WHAT YOU NEED TO DO =
Of the lines in the data below, count the ones holding the string "field", and answer with that number only.

RECORD SET =
"""
- C14H24Si2 (space group C2/m), P = 1 GPa: HSE06+BSE binding energy of the lowest Q = 0 exciton 2.253 eV, 589 nm refractive index with excitonic contributions included 1.792
- InAl4P4As (space group I-4): LDA E_f -0.51 eV/atom
- Na2HfF6 (space group P-31m): GGA-PBEsol Hill shear modulus 23.57 GPa, VRH Young's modulus 60.16 GPa, C11 67.01 GPa, C12 26.36 GPa, C13 36.89 GPa, C33 71.57 GPa
- YFe4Cu3O12 (space group Im-3), parallel spins: LDA magnetization M 0.31 Bohr magnetons per atom
- kyanite (Al2SiO5) (space group P-1), uniaxial [010] strain of -1.5%: r²SCAN V/N 9.1 Å³/atom [expt.: unstrained Al2SiO5 (P-1): volume = 9.19 Å³/atom (diffraction)]
- Os4Rh5 (space group I4/mmm): r2SCAN+rVV10 E_f 0.03 eV/atom
- NbS2 (space group P-6m2): r2SCAN+D3(BJ) V/N 19.2 Å³/atom
- Sc3Ti3Rh4In6 (space group Amm2): r²SCAN ρ_calc 7.673 g/cm3, mean nearest-neighbour distance 2.771 Å, a 6.320 Å, b 12.78 Å, length of lattice vector c 7.391 Å, mean distance between the titanium site and the 12 closest atoms 2.970 Å
- ordered Mg0.5Zn0.5LaIn (space group Cmme): HSE (remark: doubtful: it includes the strain energy of another functional's geometry) relative energy E_rel (reference: Immm ordering) 11.85 meV/atom
- Cd5SSeTe3 (space group R3m), R3m order with 21% unlike pairs: Stillinger-Weber (force field) ΔE relative to the R3m ordered structure (14% unlike pairs) 0.017 meV/atom
- Sc6YGaN8 (space group C2): PET-OMAD-S (machine-learned potential) bulk modulus K 193 GPa
- NbWAl2Rh2 (space group Imm2), using the NbWRu2Rh2 cell parameters: HSEsol calculated E_g 0.00 eV
- ordered Mg0.8Zn0.2S (space group R3m), uniaxial [11-20] strain of -1.5%: HSE V/N 21.9 Å³/atom
- H4CrO2Cl2 (space group C2/m), spins parallel: HSE magnetization M 0.44 Bohr magnetons per atom
- AgCo8 (space group I4/mmm): LDA magnetization M 1.38 Bohr magnetons per atom
- Nb2ZrS4Te2 (space group P-3m1): HSE (remark: doubtful: it includes the strain energy of another functional's geometry) E_f -1.08 eV/atom
- UAgSi (space group P63/mmc): GGA-PBEsol calculated E_g 0.00 eV
- FeSi2 (space group I4/mmm): r²SCAN (remark: doubtful: the cell is unstable against strain in DFT) Hill shear modulus 80.74 GPa, VRH Young's modulus 206.4 GPa, Hill-averaged Poisson ratio 0.278, longitudinal sound speed in the polycrystalline material 7.120 km/s, transverse elastic wave velocity in the polycrystal 3.948 km/s, Debye temperature from elastic wave velocities 572.4 K [expt.: FeSi2 (Cmce): Young's modulus = 205 GPa; FeSi2 (β, Cmce): Debye temperature = 618 K (powder, 300 to 850 K, from temperature dependence of Mössbauer absorption area, Mössbauer f-factor)]
- ordered In0.75Ga0.25Se0.75S0.25 (space group Cm), (100)-plane biaxial strain: -2%: r2SCAN0 calculated E_g 2.68 eV
- Cd3Hg3Se5Te (space group C2/m): BLYP (remark: doubtful: it includes the strain energy of another functional's geometry) E_f -0.27 eV/atom
- La2Ni3MnPb4 (space group P-4m2): GGA-PBEsol (remark: not the ground state) magnetization M 0.36 Bohr magnetons per atom
- ordered In0.25Ga0.75As0.75Sb0.25 (space group R3m): MACE-MPA-0 (machine-learned potential) V/N 26.7 Å³/atom
- SnC2N4 (space group Pn-3m): B1WC calculated E_g 5.24 eV
- Li2HgSiS2Se2 (space group Fmm2): r²SCAN (remark: doubtful) hole conductivity effective mass (directional harmonic mean) 1.049 mₑ
- HgCd3STe3 (space group R3m): Stillinger-Weber (force field) lowest zone-center optical phonon frequency (negative if imaginary) 33.71 cm^-1
- Ag2CrSe2F (space group Pmmn), spin-polarized, FM: r²SCAN density of states within about 0.4 eV of the Fermi energy 0.087 states/eV per atom, spin polarisation near the Fermi level 77.65 %, largest atomic spin magnetic moment 3.171 μB
- VWS3Se (space group R3m), on the lattice of NbWS3Se: rev-vdW-DF2 magnetization M 0.13 Bohr magnetons per atom
- orthorhombic perovskite MgGeO3: GW (G0W0 from r2SCAN) strong-absorption edge at α = 10 × 10⁴ cm⁻¹ 6.366 eV, optical reflectivity at a wavelength of 589 nm 8.255 %, n(589 nm) 1.806, extinction coefficient at 589 nm 0.000, n(193 nm) 2.114, extinction coefficient at 193 nm 0.164 [expt.: MgGeO3 (phase not stated): refractive index = 1.759 (at 589 nm, greatest principal value)]
- ZrNbSnS6 (space group P3m1): rev-vdW-DF2 E_f -1.10 eV/atom
- spinel MgV2O4 (space group Fd-3m): PET-OMat-S (machine-learned potential) (remark: not the ground state) Hill shear modulus 54.20 GPa, VRH Young's modulus 146.2 GPa, C11 205.2 GPa, C12 138.8 GPa, C44 75.31 GPa, Hill-averaged Poisson ratio 0.349
- Sr4PBiS (space group I4mm), P = 3 GPa: PBEsol+D3(BJ) electron effective mass m* 0.09 mₑ
- ZnCu7 (space group Fm-3m): GGA-PBEsol E_f -0.04 eV/atom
"""
SOLUTION TO THE EXERCISE =
2